Given the recipy made in said editor, the FPGA becomes the logical network you specified. You can design your own boolean logic, counter, memory address decoder or timer (for that, add a clock input). Or imagine wiring up what would probably amount to an entire shopping bag of TTLs to create – say – a simple processor core. Afterall, central processing units are made up of just that; a whole lot of digital logic circuits.
Super – tinkerer’s heaven. Now, I’ve had my eye on these little buggers for a while, but as it was, their pricing was simply prohibitive. The market for many-times-reprogrammable logic is small. Simply because most mass-market-manufacturers go ASIC, using reprogrammable logic only within the confines of their R&D department. They don’t need the reprogrammability in their finished goods. So; with small numbers come high prices; it was a no-go for me. But times change, and – well, either I’ve become richer, prices have dropped or both. The point is; reading Chris Fenton’s article on building a DIY Cray-1 vintage supercomputer, it got me going. I checked out the market, found that beginner-friendly FPCA evaluation/student-kits were now down to what would compare to 10 McDonalds-meals and decided I’d give it a go.
Digilent offers the Arty A7 development board, containing a Xilinx Artix-7 FPGA, powersupply, a few buttons and LEDs, an ethernet port, Arduino-shield-connectors and four proprietary-formfactor-GPIO ports. To go with the board, Xilinx offers a board-locked toolchain at no cost. Super – just what I wanted. So, ‘Click here to buy’ on that one and a couple of little add-on-modules for the GPIO-ports, to enable me to setup something functional; an RS232 port and a tiny OLED-display-module.
While waiting for the mailman, I looked around for learning material, ordered a preowned book on the subject and watched some Youtube-videos. I learnt that FPGAs have come a long way from what was said about their functionality above.
Today, FPGAs come with built-in hardware ADCs, clock circuitry and a whole slew of other bits and bobs enabling developers to create not only digital circuitry, but whole SoCs, rivalling your average microcontroller in functionality. Add to that the fact that FPGA manufacturers have now devised a way of providing software-modules implementing Ethernet-ports, USB-ports, ADC-modules and even processor-cores. Remember that shopping bag of TTLs i talked about earlier? It’s now drag-and-drop…
The mail arrived and I set about installing the toolchain. Which required me to go get a bigger SSD. It appears that all this nice modularity and graphical desigh razzmatazz bloats what was once a simple editor/compiler function into something that devours no less than 50GB and requires you to consider how many of your CPUs cores you can dedicate to the compile-process – which can last for minutes once started.

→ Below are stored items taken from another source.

Calculated properties

## Cu<sub>2</sub>Pt<sub>2</sub>Zr (C2/m, No. 12)
DFT-r2SCAN results
remark: metallic, and in good metals electrons carry most of the heat
Pugh's ratio B/G: 3.97
P-wave velocity V<sub>P</sub>: 4.33 km/s
transverse sound velocity: 1.88 km/s
mean sound speed: 2.13 km/s
Debye temperature: 257 K
amorphous limit of the lattice thermal conductivity: 0.74 W m-1 K-1

## K<sub>4</sub>Ge<sub>9</sub>O<sub>20</sub> (I4<sub>1</sub>/a, No. 88)
DFT-r2SCAN results
K 3p electron count per atom (filled states): 6.0
band center ε_3p − E<sub>VBM</sub> of occupied K states: -10.65 eV
Ge 4s electron count per atom (filled states): 0.6
band center ε_4s − E<sub>VBM</sub> of occupied Ge states: -7.13 eV
Ge 4p electron count per atom (filled states): 1.0
band center ε_4p − E<sub>VBM</sub> of occupied Ge states: -3.90 eV

## LaEu3V4O16 (C222)
DFT-r2SCAN results
avg. Bader vol. (La): 17.4 Å3
avg. Bader vol. (Eu): 14.6 Å3
avg. Bader vol. (V): 7.5 Å3
avg. Bader vol. (O): 15.7 Å3

## ZnSr<sub>2</sub>Na<sub>2</sub> (I4/mmm, No. 139)
DFT-r2SCAN results
plasma energy: 3.24 eV
RMS Fermi velocity: 5.87 ×10⁵ m/s
ρλ: 29.6 ×10⁻¹⁶ Ω m²
minimum plasma frequency: 3.00 eV
ħω_p (max): 3.69 eV
electrical resistivity times electron mean free path (ρ·λ) for transport along the best axis: 23.8 ×10⁻¹⁶ Ω m²

## UPa<sub>2</sub>Li<sub>3</sub>S<sub>6</sub> (C2/m, No. 12)
DFT-r2SCAN results
magnetic moment per atom: 0.00 μB per atom

## CrAgGeSe<sub>3</sub> (Cmcm, No. 63)
DFT-r2SCAN results
average volume per atom: 22.0 Å³ per atom

## NbRbTeO<sub>6</sub> (Imma, No. 74)
r²SCAN + spin-orbit coupling results
valence-band spin splitting: 0.00 meV
k-linear spin-splitting coefficient of the valence band: 0.00 eV Å
spin-orbit-induced spin splitting in the conduction band: 0.00 meV
k-linear conduction-band spin-splitting coefficient: 0.00 eV Å

## C<sub>11</sub>H<sub>10</sub>BrN<sub>3</sub>O (P-1, No. 2)
r²SCAN+rVV10 results
electric field gradient (EFG) V<sub>zz</sub> at oxygen nuclei: -18.2 ×10²¹ V/m²
asymmetry parameter of the electric field gradient at O: 0.23
modulus of the oxygen nuclear quadrupole coupling e²Qq/h: 11.3 MHz
highest O NQR frequency: 3.34 MHz
electric field gradient (EFG) V<sub>zz</sub> at bromine nuclei: 74.3 ×10²¹ V/m²
asymmetry parameter of the electric field gradient at Br: 0.08

## Ni<sub>4</sub>NbZr<sub>4</sub>P<sub>4</sub> (I4/m, No. 87)
DFT-r2SCAN results
absorption cross section per unit volume of a small sphere in water from 400 to 700 nm: 13 μm²/μm³
absorption cross section per unit volume of a small sphere in water from 700 to 1350 nm: 5.3 μm²/μm³

## GaIrMg (I2<sub>1</sub>2<sub>1</sub>2<sub>1</sub>, No. 24)
DFT-r2SCAN results
total DOS at the Fermi energy calculated with SOC: 0.24 per eV per atom

## Ga<sub>5</sub>RhZr (P4/mmm, No. 123)
DFT-r2SCAN results
L* (CIELAB colour): 77
CIE a*: 0.00
yellowness (b*): 0.00
metric chroma C*<sub>ab</sub>: 1

## Sn<sub>4</sub>SBr<sub>6</sub> (C2/m, No. 12)
r²SCAN+rVV10 results
Sn 5s electron count per atom (filled states): 1.9
band center ε_5s − E<sub>VBM</sub> of occupied Sn states: -5.26 eV
Sn 5p electron count per atom (filled states): 1.5
S 3p electron count per atom (filled states): 4.6
band center ε_3p − E<sub>VBM</sub> of occupied S states: -3.03 eV
Br 4p electron count per atom (filled states): 5.4

## AlSbSe4 (C2/m)
r²SCAN+rVV10 results
interband ε<sub>2</sub> averaged over 800–2500 nm: 3.1

## Rh<sub>5</sub>Sb (Cmmm, No. 65)
DFT-r2SCAN results
imaginary dielectric function ε<sub>2</sub> (interband only) at 3 eV: 19
imaginary dielectric function ε<sub>2</sub> (interband only) at 5 eV: 6.4

## La5Ru2Bi (I4/mcm)
DFT-r2SCAN results
partial DOS of La 5d states at E<sub>F</sub> per eV and La atom: 0.82
partial DOS of La 4f states at E<sub>F</sub> per eV and La atom: 0.080
partial DOS of Ru 4d states at E<sub>F</sub> per eV and Ru atom: 0.31
partial DOS of Bi 6s states at E<sub>F</sub> per eV and Bi atom: 0.017
partial DOS of Bi 6p states at E<sub>F</sub> per eV and Bi atom: 0.16

## Sn<sub>2</sub>InScCl<sub>8</sub> (P-1, No. 2)
r²SCAN+rVV10 results
avg. Bader vol. (Sc): 9.6 Å3
avg. Bader vol. (In): 29.8 Å3
avg. Bader vol. (Sn): 23.8 Å3
avg. Bader vol. (Cl): 29.5 Å3

## RhNb3Se6 (P6322)
DFT-r2SCAN results
reflectivity (450 nm): 39 %
reflectivity (550 nm): 39 %
reflectivity (633 nm): 38 %
reflectivity (650 nm): 37 %

## PtPd<sub>6</sub>Ba<sub>2</sub>Si (C2/m, No. 12)
DFT-HSE06 results
calculated band gap: 0.00 eV

## TiLaTlS<sub>4</sub> (P2<sub>1</sub>/m, No. 11)
r²SCAN+rVV10 results
E<sub>hull</sub>: 41 meV per atom
energy of cohesion: 5.02 eV atom⁻¹
crystal density: 4.64 g/cm^3
heat of formation with spin-orbit effects included: -1.595 eV atom⁻¹

## Nb<sub>2</sub>Na<sub>5</sub>F<sub>13</sub> (C2/m, No. 12)
DFT-HSE06 results
calculated minimum direct band gap: 2.19 eV

## AlMnGeO<sub>5</sub> (Pnnm, No. 58)
DFT-r2SCAN results
average manganese spin moment with its induced spin polarisation included: 3.95 μB

## diamond cubic Si (Fd-3m, No. 227)
r²SCAN + spin-orbit coupling results
spin-orbit split-off energy: 0.046 eV
valence-band spin splitting: 0.00 meV
k-linear spin-splitting coefficient of the valence band: 0.00 eV Å
spin-orbit-induced spin splitting in the conduction band: 0.00 meV
k-linear conduction-band spin-splitting coefficient: 0.00 eV Å

## AuPtMg (Cm, No. 8)
DFT-r2SCAN results
imaginary dielectric function ε<sub>2</sub> (interband only) at 0.5 eV: 22
imaginary dielectric function ε<sub>2</sub> (interband only) at 0.75 eV: 21
imaginary dielectric function ε<sub>2</sub> (interband only) at 1 eV: 26
imaginary dielectric function ε<sub>2</sub> (interband only) at 1.25 eV: 26
imaginary dielectric function ε<sub>2</sub> (interband only) at 1.5 eV: 23
imaginary dielectric function ε<sub>2</sub> (interband only) at 2 eV: 16

## Ga<sub>2</sub>Au<sub>6</sub>Mn (C2/c, No. 15)
DFT-r2SCAN results
Au–Ga nearest-neighbor distance: 2.58 angstrom
Mn–Au nearest-neighbor distance: 2.73 angstrom

## Sc2ZrZn2 (P4/mbm)
DFT-r2SCAN results
worst-axis ρ<sub>0λ</sub>: 30.0 ×10⁻¹⁶ Ω m²
degree of transport spin polarisation: 17 %

## Sn<sub>2</sub>Ga<sub>6</sub>Zn (C2/m, No. 12)
DFT-r2SCAN results
crystal density: 6.14 g/cm^3

## AuLa<sub>5</sub>S<sub>4</sub> (C2/m, No. 12)
r²SCAN+rVV10 results
C11: 115 GPa
C12: 70.8 GPa
C13: 53.3 GPa
C22: 120 GPa
C23: 46.8 GPa
C33: 133 GPa

## La<sub>4</sub>GeSbS<sub>2</sub> (P2/m, No. 10)
r²SCAN+rVV10 results
occupied S 3p band center relative to the Fermi level: -4.22 eV

## SnCu<sub>4</sub>Pd<sub>7</sub> (P-3m1, No. 164)
DFT-r2SCAN results
Pd 4d electron count per atom (filled states): 9.4
occupied Pd 4d band center relative to the Fermi level: -2.73 eV
Cu 3d electron count per atom (filled states): 9.8
occupied Cu 3d band center relative to the Fermi level: -2.24 eV
Sn 5s electron count per atom (filled states): 1.3
occupied Sn 5s band center relative to the Fermi level: -8.48 eV

## Mn<sub>2</sub>CoS<sub>4</sub> (Fd-3m, No. 227)
DFT-r2SCAN results
logarithmic volume derivative of the magnetic moment: 0.72
inverse volume compressibility: 75.3 GPa

## luzonite-type In3GaAs4 (P-43m)
r²SCAN+rVV10 results
As 4s electron count per atom (filled states): 1.5
band center ε_4s − E<sub>VBM</sub> of occupied As states: -10.71 eV
As 4p electron count per atom (filled states): 3.7
band center ε_4p − E<sub>VBM</sub> of occupied As states: -2.67 eV

## TiPu<sub>2</sub>Rb<sub>2</sub>Se<sub>6</sub> (C2/m, No. 12)
r²SCAN+rVV10 results
electric field gradient (EFG) V<sub>zz</sub> at rubidium nuclei: -4.88 ×10²¹ V/m²
asymmetry parameter of the electric field gradient at Rb: 0.27
modulus of the rubidium nuclear quadrupole coupling e²Qq/h: 15.7 MHz
highest Rb NQR frequency: 7.97 MHz
electric field gradient (EFG) V<sub>zz</sub> at titanium nuclei: 0.97 ×10²¹ V/m²
asymmetry parameter of the electric field gradient at Ti: 0.92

I instantly got lost in the toolchain. It’s radically different from what I’m used to do. More like designing hardware, actually. Think Kicad or Orcad.
So, I turned to youtube-tutorials. Hmmm. A mixed bag.

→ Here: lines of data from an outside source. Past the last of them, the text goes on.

{"compound": "orthorhombic Ni4Si3", "space_group": "Pmc21", "method": "r2SCAN meta-GGA", "theoretical band gap [eV]": 0.00}
{"compound": "trigonal MoN4", "space_group": "P312", "method": "r2SCAN meta-GGA", "theoretical band gap [eV]": 0.00}
{"compound": "AuZn2Bi", "space_group": "P4/nmm", "method": "r²SCAN+rVV10", "theoretical band gap [eV]": 0.00}
{"compound": "monoclinic BaY2SnSe6", "space_group": "P21/m", "method": "r2SCAN meta-GGA", "theoretical band gap [eV]": 0.77}
{"compound": "triclinic Cu3Si3B2", "space_group": "P-1", "system": "treated as non-magnetic", "method": "r2SCAN meta-GGA", "theoretical band gap [eV]": 0.00}
{"compound": "cubic Sm3Ir3O11", "space_group": "Pn-3", "method": "r2SCAN meta-GGA", "remark": "4f levels left out", "theoretical band gap [eV]": 0.12}
{"compound": "monoclinic MnFeSe2I", "space_group": "C2/m", "method": "r²SCAN+rVV10", "theoretical band gap [eV]": 0.76}
{"compound": "trigonal MgB3N3Se", "space_group": "P-3", "method": "HSE06 hybrid DFT", "theoretical band gap [eV]": 3.94}
{"compound": "Mn2Pd", "space_group": "Fd-3m", "method": "r2SCAN meta-GGA", "theoretical band gap [eV]": 0.00}
{"compound": "trigonal TlBa2Hf2TaO9", "space_group": "P-3m1", "method": "HSE06 hybrid DFT", "theoretical band gap [eV]": 3.41}
{"compound": "triclinic Ag2BiGeO5", "space_group": "P-1", "method": "r²SCAN+rVV10", "theoretical band gap [eV]": 0.61}
{"compound": "monoclinic ordered In0.25Ga0.75N", "space_group": "Cm", "experiment": "In0.25Ga0.75N (alloy, wurtzite, P63mc): band gap = 2.71 eV (film, spectroscopic ellipsometry)", "method": "HSE06 hybrid DFT", "theoretical band gap [eV]": 2.28}
{"compound": "orthorhombic Bi2Fe2O7", "space_group": "Ima2", "method": "HSE06 hybrid DFT", "theoretical band gap [eV]": 0.72}
{"compound": "monoclinic Mg3GaN3", "space_group": "C2/m", "method": "r2SCAN meta-GGA", "theoretical band gap [eV]": 2.05}
{"compound": "hexagonal Ti2Co3Si", "space_group": "P63/mmc", "method": "r2SCAN meta-GGA", "theoretical band gap [eV]": 0.00}
{"compound": "orthorhombic NiCoSe4", "space_group": "Pca21", "method": "r2SCAN meta-GGA", "theoretical band gap [eV]": 0.00}
{"compound": "Cd4Ta2O9", "space_group": "P-3c1", "method": "HSE06 hybrid DFT", "theoretical band gap [eV]": 3.88}
{"compound": "orthorhombic PtO(SeO4)", "space_group": "P212121", "method": "r²SCAN+rVV10", "theoretical band gap [eV]": 1.22}
{"compound": "monoclinic Ca3RuO5", "space_group": "P21/c", "method": "r2SCAN meta-GGA", "theoretical band gap [eV]": 0.34}
{"compound": "alpha-diiron trioxide", "experiment": "band gap = 2.3 eV", "method": "HSE06 hybrid DFT", "theoretical band gap [eV]": 3.42}
{"compound": "trigonal Hf2TiC3", "space_group": "P-3m1", "method": "r2SCAN meta-GGA", "theoretical band gap [eV]": 0.00}
{"compound": "orthorhombic N2S3Cl", "space_group": "Pbca", "method": "HSE06+D3", "theoretical band gap [eV]": 1.91}
{"compound": "orthorhombic Fe2Se3 (diiron triselenide)", "space_group": "Cmc21", "method": "HSE06 hybrid DFT", "theoretical band gap [eV]": 1.43}
{"compound": "La4Fe6O15", "space_group": "Cm", "method": "HSE06 hybrid DFT", "theoretical band gap [eV]": 3.28}
{"compound": "ZrSnO3", "space_group": "P21/c", "method": "r²SCAN+rVV10", "theoretical band gap [eV]": 2.58}
{"compound": "monoclinic AgAl3O5", "space_group": "P21/m", "method": "r2SCAN meta-GGA", "theoretical band gap [eV]": 2.02}
{"compound": "orthorhombic YMnO2(BO3)", "space_group": "Pmmn", "method": "r²SCAN+U", "theoretical band gap [eV]": 1.02}
{"compound": "monoclinic Li2AgF6", "space_group": "P21/c", "method": "r2SCAN meta-GGA", "theoretical band gap [eV]": 0.77}
{"compound": "monoclinic TaOI2Cl", "space_group": "C2/m", "method": "r²SCAN+rVV10", "theoretical band gap [eV]": 1.66}
{"compound": "hexagonal MgBe3TiB3P3O18", "space_group": "P-6c2", "method": "HSE06 hybrid DFT", "theoretical band gap [eV]": 4.27}
{"compound": "LaYIrO5", "space_group": "C2/m", "method": "HSE06 hybrid DFT", "theoretical band gap [eV]": 1.50}
{"compound": "rhombohedral NaNbO3 (sodium metaniobate)", "space_group": "R3c", "experiment": "NaNbO3 (Pbcm): band gap = 3.4 eV (photoconductivity)", "method": "HSE06 hybrid DFT", "theoretical band gap [eV]": 4.30}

First-principles data

Q: What does PBEsol give for IrPdSi₂ (#25)?
A: The lowest zone-centre optic mode frequency (negative when imaginary) is 111.7 1/cm.

Task: estimate the PBE result for TiPtSi (#216) (-0.8% (001) biaxial strain).
Answer: lowest zone-centre optic mode frequency (negative when imaginary) 250.3 1/cm, mean electronic dielectric constant ε_∞ 18.15 and polarization-averaged long-wavelength refractive index 4.260

Task: estimate the PET-OMat-S (machine-learned potential) result for CuNi₄AlSe₈ (#216).
Answer: lowest zone-centre optic mode frequency (negative when imaginary) 89.53 1/cm

Task: estimate the rigid-ion Morse (force field) result for a two-dimensional (2D) nanosheet of SnGeO₄.
Answer: lowest zone-centre optic mode frequency (negative when imaginary) 124.4 1/cm

Q: What does PET-OMat-S (machine-learned potential) give for silicon (#12) (ε_biax = +1.6% in the (001) plane, all other strains zero)?
A: The lowest zone-centre optic mode frequency (negative when imaginary) is 112.1 1/cm.

Task: estimate the r2SCAN result for SiGe (#8).
Answer: lowest zone-centre optic mode frequency (negative when imaginary) 66.21 1/cm

Q: What does PBE give for wurtzite magnesium telluride (#186) (wurtzite starting geometry)?
A: The lowest zone-centre optic mode frequency (negative when imaginary) is 39.29 1/cm and the mean electronic dielectric constant ε_∞ is 5.481.

Task: estimate the PBEsol result for MgZn₃Se₄ (#8).
Answer: lowest zone-centre optic mode frequency (negative when imaginary) 48.41 1/cm

Experiment gives unstrained SiC (4H, P63mc) an electronic permittivity of 6.78 (along c).
Task: estimate the PBEsol result for 4H-SiC (P63mc) (+1% uniaxial strain along [0001]).
Answer: lowest zone-centre optic mode frequency (negative when imaginary) 188.5 1/cm and mean electronic dielectric constant ε_∞ 7.208

Task: estimate the r2SCAN result for YSc₂In₂N₅ (#71).
Answer: lowest zone-centre optic mode frequency (negative when imaginary) 99.61 1/cm, mean electronic dielectric constant ε_∞ 8.698 and polarization-averaged long-wavelength refractive index 2.949

Task: estimate the r2SCAN result for C15 yttrium dialuminide (at p = 2 GPa).
Answer: lowest zone-centre optic mode frequency (negative when imaginary) 170.4 1/cm

Task: estimate the PBE+D3(BJ) result for zirconium silicon telluride (#129).
Answer: lowest zone-centre optic mode frequency (negative when imaginary) 91.33 1/cm

Q: What does PBE give for Al₂NP (#156) (+1.2% (0001) biaxial strain)?
A: The lowest zone-centre optic mode frequency (negative when imaginary) is 144.3 1/cm.

Task: estimate the r2SCAN result for Sc₃GaAlN₅ (#8).
Answer: lowest zone-centre optic mode frequency (negative when imaginary) 76.34 1/cm, mean electronic dielectric constant ε_∞ 8.029 and polarization-averaged long-wavelength refractive index 2.833

Q: What does PET-OMat-S (machine-learned potential) give for MnNiAsBr (P3m1)?
A: The lowest zone-centre optic mode frequency (negative when imaginary) is 51.71 1/cm.

Q: What does MACE-MPA-0 (machine-learned potential) give for Hf₃WO₈ (#47)?
A: The lowest zone-centre optic mode frequency (negative when imaginary) is -133.8 1/cm.

Task: estimate the PBE result for Ba₂TiSnO₆ (#38) (at the lattice parameters of Pb₂TiSnO₆).
Answer: lowest zone-centre optic mode frequency (negative when imaginary) -186.9 1/cm and mean electronic dielectric constant ε_∞ 5.180

Task: estimate the PET-OMAD-S (machine-learned potential) result for ScBN₂ (#156).
Answer: lowest zone-centre optic mode frequency (negative when imaginary) 103.9 1/cm

Q: What does EAM (force field) give for TiTaW (Imma)?
A: The lowest zone-centre optic mode frequency (negative when imaginary) is -86.54 1/cm.

Task: estimate the LDA result for InGaAsBi (Pmm2).
Answer: lowest zone-centre optic mode frequency (negative when imaginary) 32.33 1/cm

Q: What does PBE give for Ba₃ZrSn₂O₉ (#123)?
A: The lowest zone-centre optic mode frequency (negative when imaginary) is 70.37 1/cm, the mean electronic dielectric constant ε_∞ is 4.853 and the polarization-averaged long-wavelength refractive index is 2.203.

Q: What does EAM (force field) give for W₃Mo₃PtAg (#47)?
A: The lowest zone-centre optic mode frequency (negative when imaginary) is 69.57 1/cm.

Q: What does PET-OMat-S (machine-learned potential) give for ScCuSTe (#25) ([001] axis strained uniaxially by -2%)?
A: The lowest zone-centre optic mode frequency (negative when imaginary) is 82.62 1/cm.

Task: estimate the r2SCAN result for GeSi3 (Imm2) (+1.5% biaxial strain in the (010) plane).
Answer: lowest zone-centre optic mode frequency (negative when imaginary) 90.34 1/cm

Proper tutorials, made by Digilent, then? Again, a mixed bag. The usual version-I-have-differs-from-version-used-in-tutorial crap. I’ve managed to follow most of a tutorial, creating a ‘simple’ design holding some GPIO, a UART and a MicroBlazeTM soft-CPU. I believe I’ve done it right, but the tutorial lost me when I was told to transfer the ‘hardware design’ over to the part of Xilinx’ toolchain responsible for writing the code to said soft-CPU. Because obviously, the CPU needs a program to do something meaningful with the ‘hardware’.
I end up with a .xsa file, supposedly containing the logic design. But the menu item I’m supposed to activate isn’t there:


It seems the tool changed its name from Vivado SDK to – presumably – Vitis. And Vitis offers little in the form of clues on how to import the design, meaning I’m by now stuck in no-mans-land.
So, I’ve opened up an account on Digilent’s forums. Next step will be to write a structured question and hope for a structured answer.